Thanks Guys, the steel, sc125 a small batch steel made by Achim Wirtz is designed to be oil quenched with its 0.5% of manganese. Its quenched in a very thin fast oil, Parks 50, and it has a very versatile range of hardening to achieve different results.
I tried it with an interrupted water quench, water/oil when I first used the steel but had to leave the work way oversize on the edge to avoid tinks, I broke a good few pieces but had some nice hamon in successful pieces.
But it works much better in fast oil, the piece can be forged then ground much closer to size and there is a much larger temperature window to play with hamon activity and the results on the edge.

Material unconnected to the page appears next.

Relaxed structures from a DFT study of an O vacancy holding one H in amorphous InGaZnO4 of low density (5.24 g/cm³)

They can include metastable forms and reference structures, such as a clean host or a free molecule. Learned potentials proposed many of the starting structures, and made any amorphous part.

My aims are not for toughness contrary to western ideology. I aim to put all the extra carbon over 0.8% into lovely glassy hard cementite for long lasting edges that will not distort on a very thin edge. So with barely a flash temper this steel is stable enough, will flex without chipping but has that glassy feel on edge that can not distort. It would microchip if it contacts firmly something hard like grit in food though, but chips tiny, very quick to rectify.. its as you would expect true honyaki to be at 65/66hrc. This of course only makes sense on very thin edges of kitchen knives, if you were to make a hunter from the steel with a thicker edge, it would behave differently, would be too easy to chip badly over a thicker section, you can also use this steel with a rather high temperature double temper and achieve and incredibly tough 64hrc. Im planning to do some utility in the steel utilising this range. Its very versatile. Just goes to show you can have two similar hardness figures with very different results on the edge depending entirely on the makers aims for the edge qualities in a given type of workpiece. And that goes for water or oil quenched pieces.